As my daughter was on this flight I would really like to know what really happened. I hope you could be of some help.
Thanks in advance
Why would you post things that put our troops and our people in danger. No matter what side of this you are on, posting something like Israeli war plans is just unthinking and unacceptable. You can’t possibly imagine the implications of a thing like war plans, if its true — And if it is not you may have played into the hands of people who want others to believe this is true.
I appreciate, as a (40 year) working Journalist who gets paid for it, our 1st amendment rights, our responsibility to report the news and our responsibility to be loyal to our countries and protect secrets when that need arises. I am an American too, but that means the secrets of our Allies are just as important. You don’t know if you are putting American troops in danger.
I respect your blog and just ask that you consider my comment.
Richard,
Adding to my post above I have one question. What if those plans were not the Israeli plans but rather the United States’ plans? And no matter if they were leaked by your source in apparently in Israel or by a Pentagon official. You could be subject to criminal prosecution by the United States.
And experienced reporter knows that no one tells a reporter (or in this case blogger) anything they don’t want them to know for some reason which may or may not be apparent to the writer. The writer is supposed to make a judgement call as to various things; newsworthiness; the credibility of the first source; and the underlying reasons for the gift of information.
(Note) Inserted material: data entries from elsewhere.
Relaxed crystal structures

Cu2WS4 (I-42m), relaxed in rev-vdW-DF2:
{"group": "I-42m", "cell": {"a": 5.418, "c": 10.131}, "sites": [["Cu", "4c", 0, 0.5, 0], ["W", "2a", 0, 0, 0], ["S", "8i", 0.2383, 0.2383, 0.1291]]}

K2SeS4 (P21212), relaxed in rev-vdW-DF2:
{"group": "P2_12_12", "cell": {"a": 8.561, "b": 6.638, "c": 7.841}, "sites": [["K", "2a", 0, 0, 0.8635], ["K", "2b", 0, 0.5, 1.1912], ["Se", "2a", 0, 0, 0.4451], ["S", "4c", 0.2537, 0.1582, 0.113], ["S", "4c", 0.2031, -0.0784, 0.2726]]}

Na2SeS4 (P21212), relaxed in rev-vdW-DF2:
{"group": "P2_12_12", "cell": {"a": 7.78, "b": 5.931, "c": 7.528}, "sites": [["Na", "2a", 0, 0, 0.9651], ["Na", "2b", 0, 0.5, 1.41], ["Se", "2a", 0, 0, 0.5165], ["S", "4c", 0.2115, 0.2784, 0.1687], ["S", "4c", 0.2248, -0.0127, 0.3187]]}

CaAl2S4 (R-3m), relaxed in rev-vdW-DF2:
{"group": "R-3m", "cell": {"a": 3.785, "c": 37.668}, "sites": [["Ca", "3a", 0, 0, 0], ["Al", "6c", 0, 0, 0.233], ["S", "6c", 0, 0, 0.2904], ["S", "6c", 0, 0, 0.1249]]}

SrH2S4 (P-1), relaxed in rev-vdW-DF2:
{"group": "P-1", "cell": {"a": 4.016, "b": 5.578, "c": 9.013, "alpha": 94.84, "beta": 79.61, "gamma": 134.67}, "sites": [["Sr", "1a", 0, 0, 0], ["S", "2i", 0.8464, 0.4382, 0.1525], ["S", "2i", 0.2751, 0.158, 0.3393], ["H", "2i", 0.2779, 0.4008, 0.3796]]}

SrH2S4 (P21/c), relaxed in rev-vdW-DF2:
{"group": "P2_1/c", "cell": {"a": 8.396, "b": 5.629, "c": 5.758, "beta": 92.59}, "sites": [["Sr", "2a", 0, 0, 0], ["S", "4e", 0.1594, 0.506, 0.048], ["S", "4e", 0.3546, 0.5144, 0.2972], ["H", "4e", 0.4087, 0.2875, 0.2669]]}

BaH2S4 (P21), relaxed in rev-vdW-DF2:
{"group": "P2_1", "cell": {"a": 10.689, "b": 6.679, "c": 4.167, "beta": 103.32}, "sites": [["Ba", "2a", 0.1596, 0, 0.0948], ["S", "2a", 0.1721, 0.4921, 0.3022], ["S", "2a", 0.2895, 0.3099, 0.651], ["S", "2a", 0.0475, 0.6742, 0.5057], ["S", "2a", 0.3921, 0.8227, 0.7442], ["H", "2a", 0.385, 0.6204, 0.8021], ["H", "2a", 0.5018, 0.8537, 0.9857]]}

BaH2S4 (P21), relaxed in rev-vdW-DF2:
{"group": "P2_1", "cell": {"a": 10.374, "b": 6.667, "c": 4.171, "beta": 100.51}, "sites": [["Ba", "2a", 0.1653, 0, 0.0884], ["S", "2a", 0.1679, 0.4924, 0.2671], ["S", "2a", 0.2965, 0.3233, 0.606], ["S", "2a", 0.0469, 0.6771, 0.498], ["S", "2a", 0.3999, 0.8344, 0.7192], ["H", "2a", 0.3968, 0.6271, 0.7147], ["H", "2a", 0.5194, 0.8511, 0.6167]]}

SrH2S4 (P21), relaxed in rev-vdW-DF2:
{"group": "P2_1", "cell": {"a": 10.203, "b": 6.579, "c": 3.96, "beta": 99.14}, "sites": [["Sr", "2a", 0.1569, 0, 0.0771], ["S", "2a", 0.1691, 0.4815, 0.2476], ["S", "2a", 0.2939, 0.3009, 0.5945], ["S", "2a", 0.0484, 0.6762, 0.4965], ["S", "2a", 0.3839, 0.8284, 0.7008], ["H", "2a", 0.3932, 0.6201, 0.7274], ["H", "2a", 0.5109, 0.8547, 0.6285]]}

BaH2S4 (P21), relaxed in rev-vdW-DF2:
{"group": "P2_1", "cell": {"a": 20.204, "b": 6.766, "c": 4.172, "beta": 89.7}, "sites": [["Ba", "2a", 0.0864, 0.0022, -0.0024], ["Ba", "2a", 0.2516, 0.5, -0.0103], ["S", "2a", 0.0843, 0.504, 0.2013], ["S", "2a", 0.1468, 0.3219, 0.4739], ["S", "2a", 0.0228, 0.6876, 0.4774], ["S", "2a", 0.2586, 0.0125, 0.7938], ["S", "2a", 0.1959, 0.8285, 0.5167], ["S", "2a", 0.3195, 0.192, 0.5113], ["S", "2a", 0.3695, 0.6721, 0.4686], ["S", "2a", 0.4712, 0.0433, -0.0335], ["H", "2a", 0.3736, 0.8659, 0.3721], ["H", "2a", 0.4279, 0.6148, 0.3239], ["H", "2a", 0.4214, 0.1343, 0.7968], ["H", "2a", 0.4584, 0.8691, -0.183]]}

BaH2S4 (P21), relaxed in rev-vdW-DF2:
{"group": "P2_1", "cell": {"a": 30.986, "b": 6.79, "c": 4.148, "beta": 97.39}, "sites": [["Ba", "2a", 0.0561, -0.0008, 0.0551], ["Ba", "2a", 0.169, 0.5, 0.1626], ["Ba", "2a", 0.278, 0.0022, 0.2719], ["S", "2a", 0.0562, 0.4991, 0.2579], ["S", "2a", 0.0972, 0.3173, 0.5732], ["S", "2a", 0.0152, 0.6809, 0.4941], ["S", "2a", 0.168, 0.9986, 0.9584], ["S", "2a", 0.2089, 0.1807, 0.721], ["S", "2a", 0.1276, 0.8153, 0.6436], ["S", "2a", 0.282, 0.4886, 0.4694], ["S", "2a", 0.2413, 0.6735, 0.7118], ["S", "2a", 0.3231, 0.3132, 0.7888], ["S", "2a", 0.353, 0.8331, 0.8538], ["S", "2a", 0.4225, 0.426, 0.381], ["S", "2a", 0.4697, 1.0131, -0.0197], ["H", "2a", 0.3596, 0.638, 0.9292], ["H", "2a", 0.395, 0.8918, 0.949], ["H", "2a", 0.386, 0.391, 0.5309], ["H", "2a", 0.4433, 0.5212, 0.6447], ["H", "2a", 0.4801, 0.8882, -0.2532], ["H", "2a", 0.4532, 0.1511, -0.2435]]}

Thirdly documents are great. How did you verify their veracity?
Then professionals understand the basic rules of journalism:
Let’s start with the two source rule. It is nice to get a leak of magnitude. But then it is important to verify the story with another source. It takes two [credible] sources to turn a rumor into a story. It takes two sources.
Let’s continue to the other side of the story – If someone with a perspective gives you information, then you owe it to your readers to contact the other side – someone with the opposite perspective for their version and input to the story.
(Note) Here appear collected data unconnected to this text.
Relaxed structures: CaPd2NiGa4

Films of CaPd2NiGa4 with (10-10) faces were cut to different thicknesses. Each has the bulk's composition, and bare surfaces. Indices refer to the conventional cell of the ordered crystal (R-3m). The in-plane lattice was held at the bulk's, and all atoms relaxed.

The (10-10) surface of CaPd2NiGa4 (R-3m), 3.6 Å film, relaxed in PBEsol:
24
Lattice="4.1735 0 0 0 26.4987 0 0 0 15.4096" pbc="T T F"
Ga 2.087 23.89 5.544
Ga 2.087 19.214 5.872
Ni 2.087 21.625 6.186
Ga 2.087 5.233 6.468
Pd 2.087 2.751 6.641
Pd 0 23.422 6.778
Ga 0 20.828 7
Ga 2.087 12.549 7.211
Pd 2.087 15.336 7.166
Ca 2.087 26.153 7.524
Ni 0 4.416 7.705
Ga 0 6.88 7.652
Ca 0 17.666 7.705
Ga 0 1.953 7.757
Ca 2.087 9.179 7.886
Pd 2.087 19.996 8.244
Ga 2.087 22.782 8.199
Ga 0 14.504 8.41
Pd 0 11.91 8.632
Pd 2.087 6.082 8.769
Ga 2.087 3.6 8.941
Ni 2.087 13.707 9.224
Ga 2.087 16.117 9.538
Ga 2.087 11.442 9.866

The (10-10) surface of CaPd2NiGa4 (R-3m), 4.8 Å film, relaxed in PBEsol:
32
Lattice="4.1735 0 0 0 26.4987 0 0 0 16.6144" pbc="T T F"
Pd 2.087 3.115 6.243
Ga 2.087 5.575 6.214
Ga 2.087 24.4 6.325
Ca 2.087 9.272 6.828
Ga 0 21.241 6.858
Ga 0 2.037 7.022
Ga 2.087 12.466 6.972
Ga 2.087 19.672 6.99
Ga 0 7.024 7.054
Ni 0 4.619 7.209
Pd 2.087 15.036 7.178
Pd 0 23.809 7.239
Ni 2.087 22.167 7.442
Pd 0 11.397 7.907
Ga 0 14.012 7.955
Ca 0 17.423 7.975
Ca 2.087 0.243 8.639
Ga 2.087 3.654 8.66
Pd 2.087 6.268 8.707
Ni 0 21.998 9.172
Pd 0 2.63 9.436
Ni 2.087 13.046 9.405
Pd 2.087 20.355 9.375
Ga 0 5.2 9.642
Ga 2.087 10.641 9.561
Ga 2.087 15.629 9.592
Ga 0 24.492 9.624
Ca 0 8.394 9.786
Ga 2.087 22.924 9.757
Ga 0 19.765 10.29
Ga 0 12.091 10.4
Pd 0 14.551 10.371

The (10-10) surface of CaPd2NiGa4 (R-3m), 4.8 Å film, relaxed in r2SCAN:
32
Lattice="4.1853 0 0 0 26.9144 0 0 0 16.6144" pbc="T T F"
Pd 2.093 3.291 6.175
Ga 2.093 5.757 6.2
Ga 2.093 24.611 6.173
Ca 2.093 9.451 6.806
Ga 0 21.504 6.903
Ga 0 2.209 6.967
Ga 0 7.181 7.004
Ga 2.093 12.659 6.999
Ga 2.093 19.952 7.141
Pd 0 24.105 7.124
Ni 0 4.782 7.176
Pd 2.093 15.238 7.216
Ni 2.093 22.456 7.44
Pd 0 11.602 7.902
Ga 0 14.221 7.997
Ca 0 17.703 8.178
Ca 2.093 0.24 8.436
Ga 2.093 3.722 8.617
Pd 2.093 6.341 8.713
Ni 0 22.402 9.174
Pd 0 2.705 9.398
Ni 2.093 13.161 9.439
Pd 2.093 20.753 9.49
Ga 0 24.905 9.473
Ga 0 5.284 9.615
Ga 2.093 10.762 9.61
Ga 2.093 15.734 9.647
Ga 2.093 23.353 9.711
Ca 0 8.492 9.808
Ga 0 12.186 10.414
Pd 0 14.652 10.439
Ga 0 20.246 10.441

The (10-10) surface of CaPd2NiGa4 (R-3m), 6.0 Å film, relaxed in PBEsol:
40
Lattice="4.1735 0 0 0 26.4987 0 0 0 17.8191" pbc="T T F"
Ga 2.087 19.669 6.279
Pd 2.087 2.879 6.532
Ga 2.087 5.379 6.507
Pd 2.087 14.709 6.5
Ga 2.087 24.336 6.533
Ga 2.087 12.174 6.553
Ca 2.087 9.024 6.794
Ni 2.087 21.997 6.874
Ga 0 6.899 7.51
Ga 0 1.983 7.566
Ga 0 14.02 7.624
Ca 0 17.661 7.63
Ni 0 4.488 7.689
Ga 0 21.083 7.663
Pd 0 23.704 7.728
Pd 0 11.407 7.772
Ga 2.087 15.734 8.706
Ga 2.087 3.714 8.779
Ca 2.087 0 8.91
Ni 2.087 13.249 8.91
Pd 2.087 20.041 8.864
Pd 2.087 6.457 8.955
Ga 2.087 22.785 9.04
Ga 2.087 10.765 9.113
Pd 0 15.092 10.047
Pd 0 2.795 10.091
Ni 0 22.011 10.13
Ga 0 5.416 10.156
Ca 0 8.837 10.189
Ga 0 12.478 10.195
Ga 0 19.6 10.309
Ga 0 24.516 10.253
Ni 2.087 4.502 10.945
Ca 2.087 17.475 11.025
Ga 2.087 2.163 11.287
Pd 2.087 11.79 11.319
Ga 2.087 14.325 11.266
Ga 2.087 21.12 11.313
Pd 2.087 23.62 11.287
Ga 2.087 6.829 11.54

The (10-10) surface of CaPd2NiGa4 (R-3m), 6.0 Å film, relaxed in r2SCAN:
40
Lattice="4.1853 0 0 0 26.9144 0 0 0 17.8191" pbc="T T F"
Ga 2.093 20.036 6.286
Pd 2.093 14.827 6.441
Pd 2.093 2.931 6.504
Ga 2.093 5.444 6.506
Ga 2.093 24.689 6.53
Ga 2.093 12.301 6.58
Ca 2.093 9.174 6.853
Ni 2.093 22.356 6.893
Ga 0 6.969 7.487
Ga 0 2.047 7.565
Ga 0 14.205 7.607
Ca 0 17.984 7.621
Ni 0 4.559 7.669
Ga 0 21.445 7.691
Pd 0 24.08 7.735
Pd 0 11.581 7.824
Ga 2.093 15.947 8.614
Ga 2.093 3.78 8.755
Ca 2.093 0 8.91
Ni 2.093 13.457 8.91
Pd 2.093 20.358 8.865
Pd 2.093 6.556 8.955
Ga 2.093 23.135 9.064
Ga 2.093 10.967 9.205
Pd 0 15.334 9.995
Pd 0 2.835 10.084
Ga 0 5.469 10.128
Ca 0 8.93 10.198
Ga 0 12.71 10.212
Ni 0 22.355 10.15
Ga 0 19.945 10.332
Ga 0 24.867 10.254
Ni 2.093 4.559 10.927
Ca 2.093 17.741 10.966
Ga 2.093 14.613 11.239
Ga 2.093 2.225 11.289
Ga 2.093 21.471 11.313
Pd 2.093 23.983 11.316
Pd 2.093 12.087 11.378
Ga 2.093 6.878 11.533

You write “I consider myself a supporter of Israel”. A supporter of Israel listens to what the Palestinian leadership says, mostly in Arabic but some in English and Hebrew. They will never give up what they call ‘the right of return’ and if they sign a peace treaty with Israel it will be, as they say, part of the ‘phases plan’ meaning that they will achieve Israeli withdrawal to the 1967 border and continue their effort to eliminate Israel – all the way to the sea.
A supporter of Israel should do exactly that – support Israel, not support the people who, offered the land illegally occupied by Jordan in 1948, refused it.
There is a peace agreement with Egypt. Now that a regime has changed to Islamic – they want to make changes to the agreement. Egypt’s president Sadat was murdered for signing a peace treaty with Israel.
It is easy to sit in the US and criticize the Israeli government that has to secure its’ peoples security day and night.
Liberalism is a nice exercise. If it works – fine. If it does not – well, it is Israelis who will pay the price not the person sitting by a lakeside in new York state.
kalte Lokshen YOU ARE 10000000000000000% RIGHT. its really safe for him by the lake as he endlessly demonizes netanyahu and publishes Israel secret documents.
Finally, a member of the hasbarafia who accepts the authenticity of the document (but still hates my guts!)
Dear Richard,
Carry on the good work. Those who spread fear do so because they have no other argument to make. The truth is we can’t carry on endlessly in a status quo of of hatred, fear and destruction between Israelis and Palestinians. If we aim high we at least give ourselves a chance of achieving something better. Not trying simply because we fear the consequences, is a cop out – the excuses of those who really don’t believe in the faith/people/state they claim to protect.